Blade can be seen as one of those rappers that epitomises the early years of UK hip-hop. Fiercely independent and immensely hard-working, he was able to find a resilience and ingenuity to be able to release no less than five albums in eight years during a period in the 1990s where many were abandoning UK hip-hop as interest from outside waned. Blade was adept at creating connections with fans and peers that helped him fund releases and keep hip-hop going in the UK and as such many fans see him as a legend of the scene. Despite a flailing hip-hop scene, Blade managed to amass sales of over 60,000 units through his own label and his most fruitful period would culminate in 2001 with an appearance in the UK top twenty singles chart.

But there were many downs to go with the ups. Born to ethnic Armenian parents in Iran, he was sent to boarding school in London at the age of 7, only for the revolution to leave him stranded there, with no chance of returning, no way of his parents sending him money, and no means of support. To survive, he washed dishes and rap became his way of release.
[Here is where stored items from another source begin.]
{"formula": "Sr2CoH6", "sg": "Fm-3m", "xc": "r²SCAN", "crystallographic density D_x [g/cm^3]": 3.94, "atomisation energy per atom [eV/atom]": 3.05, "electronic density of states at the Fermi level N(E_F) [per eV per atom]": 0.11}
{"formula": "Sc5ZnGa2", "sg": "R-3m", "xc": "r²SCAN", "site magnetic moment (max.) [Bohr magnetons]": 0.60, "saturation magnetisation μ_0M_s [T]": 0.19, "absolute DOS spin polarization at E_F [%]": 40, "energy gain of the FM state over the most stable alternative spin configuration [meV per magnetic atom]": 7.4}
{"formula": "stannite Cu2HgSnSe4", "sg": "I-42m", "xc": "HSE06 with spin-orbit coupling", "calculated band gap [eV]": 0.2, "expt.": "band gap 0.17 eV (stannite, 300 K, direct)"}
{"formula": "KBaNb2O6", "sg": "Fm-3m", "xc": "r²SCAN", "crystallographic density D_x [g/cm^3]": 5.73, "formation energy ΔE_cp relative to the most competing phases [meV per atom]": -3, "atomisation energy per atom [eV/atom]": 6.26, "electronic density of states at the Fermi level N(E_F) [per eV per atom]": 0.19}
{"formula": "eskolaite (chromia)", "xc": "PBE+U", "formation energy [eV/atom]": -2.3, "expt.": "formation enthalpy -270 kcal/mol (298 K)"}
{"formula": "Ca2AsBr", "sg": "R-3m", "xc": "HSEsol", "calculated band gap [eV]": 2.1}
{"formula": "mawbyite (PbFe2(AsO4)2(OH)2)", "xc": "r²SCAN", "G-modulus [GPa]": 46, "Young modulus [GPa]": 119}
{"formula": "sodium calcium phosphate (NaCaPO4)", "sg": "P3m1", "xc": "r²SCAN+rVV10", "magnetic moment per atom [Bohr magnetons per atom]": 0.0}
{"formula": "CeRu2Al5", "sg": "Immm", "xc": "GGA-PBE", "cell volume per atom [Å3/atom]": 18}
{"formula": "Mn2Fe6O11", "sg": "P1", "xc": "r²SCAN+rVV10", "calculated min. direct gap [eV]": 0.39}
{"formula": "Np3Ir3Ga8", "sg": "C2/m", "xc": "r²SCAN", "formation energy [eV/atom]": -0.6}
{"formula": "Mg5SnTe3", "sg": "R3m", "xc": "r²SCAN", "cell volume per atom [Å3/atom]": 32}
{"formula": "Li2Y2CdTe5", "sg": "R3m", "xc": "HSE", "cell volume per atom [Å3/atom]": 31}
{"formula": "Be3Mo4S11", "sg": "P-6", "xc": "HSE", "calculated min. direct gap [eV]": 2.42}
{"formula": "LiHCl2", "sg": "P-421m", "xc": "optB86b-vdW", "energy cost of exfoliation per unit area (ΔE_exf) [meV/Å²]": 13.3}
{"formula": "Sn2SbSe2I3", "sg": "Cmc21", "xc": "r²SCAN+rVV10", "crystallographic density D_x [g/cm^3]": 5.42, "formation energy ΔE_cp relative to the most competing phases [meV per atom]": 65, "atomisation energy per atom [eV/atom]": 2.82}
{"formula": "Ti3Ni7Al5", "sg": "R3m", "xc": "GGA-PBE", "magnetic moment per atom [Bohr magnetons per atom]": 0.0}
{"formula": "CsNaCu6S4", "sg": "C2/m", "xc": "r²SCAN", "formation energy [eV/atom]": -0.5}
{"formula": "scandium oxychloride (ScOCl)", "sg": "P4/nmm", "xc": "HSE", "calculated min. direct gap [eV]": 5.83}
{"formula": "Ba3SrTi2Re2O12", "sg": "I-42d", "case": "transition: Néel", "xc": "r²SCAN fit to orders, Monte Carlo", "Néel temperature T_N from a fit to the energies of magnetic orderings [K]": 228}
{"formula": "NbCo2Al5", "sg": "I4/mmm", "xc": "r²SCAN", "crystallographic density D_x [g/cm^3]": 5.30, "formation energy ΔE_cp relative to the most competing phases [meV per atom]": 18, "atomisation energy per atom [eV/atom]": 4.72, "electronic density of states at the Fermi level N(E_F) [per eV per atom]": 0.11}
{"formula": "CrAt3", "sg": "R-3", "xc": "r²SCAN+rVV10", "site magnetic moment (max.) [Bohr magnetons]": 3.23, "saturation magnetisation μ_0M_s [T]": 0.24, "energy gain of the FM state over the most stable alternative spin configuration [meV per magnetic atom]": 8}
{"formula": "TaCoIr6", "sg": "Fm-3m", "xc": "r²SCAN", "formation energy [eV/atom]": -0.3}
{"formula": "TlPbLaSe6", "sg": "I422", "xc": "r²SCAN", "formation energy [eV/atom]": -0.8}
{"formula": "K2RuNbO6", "sg": "Imma", "xc": "r²SCAN", "crystallographic density D_x [g/cm^3]": 4.26, "atomisation energy per atom [eV/atom]": 5.18}
{"formula": "NaLi2BeAlS4", "sg": "P21", "xc": "r²SCANh", "magnetic moment per atom [Bohr magnetons per atom]": 0.0}
{"formula": "Y2Pt2Bi", "sg": "P4/mbm", "xc": "GGA-PBE", "cell volume per atom [Å3/atom]": 23}
{"formula": "Co2(CN2)3", "sg": "R-3c", "xc": "r²SCAN", "formation energy [eV/atom]": 0.2}
{"formula": "Cr5TeI8", "sg": "C2/m", "xc": "r²SCAN", "formation energy [eV/atom]": -0.5}
{"formula": "ThFe2Si2", "sg": "Fmmm", "xc": "r²SCAN", "crystallographic density D_x [g/cm^3]": 8.13, "formation energy ΔE_cp relative to the most competing phases [meV per atom]": 169, "atomisation energy per atom [eV/atom]": 5.29, "electronic density of states at the Fermi level N(E_F) [per eV per atom]": 0.44}
{"formula": "Li2ZrS3", "sg": "C2/c", "xc": "GGA-PBE", "magnetic moment per atom [Bohr magnetons per atom]": 0.0}
{"formula": "Be5AlC3", "sg": "R-3m", "xc": "r²SCAN", "magnetic moment per atom [Bohr magnetons per atom]": 0.0}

His first recording came in 1989 with Lyrical Maniac. However, wandering the streets with a bag full of records slung over his shoulder, trying to persuade strangers to buy a copy proved a difficult sell. He was on a platform at Charing Cross, contemplating suicide, when a woman asked him if he was OK. He told her his story and she told him Tim Westwood had played his record on Capital the day before. She bought the first copy he’d sold. A few weeks later, and after a repressing of the record, he’d sold 9,000 units. Almost three times as many copies as most UK hip-hop 12″s generally managed. A further string of 12” singles followed including Mind of an Ordinary Citizen and Rough it Up all of which sold around 10,000 units, though the money made was barely covering studio costs and expenses.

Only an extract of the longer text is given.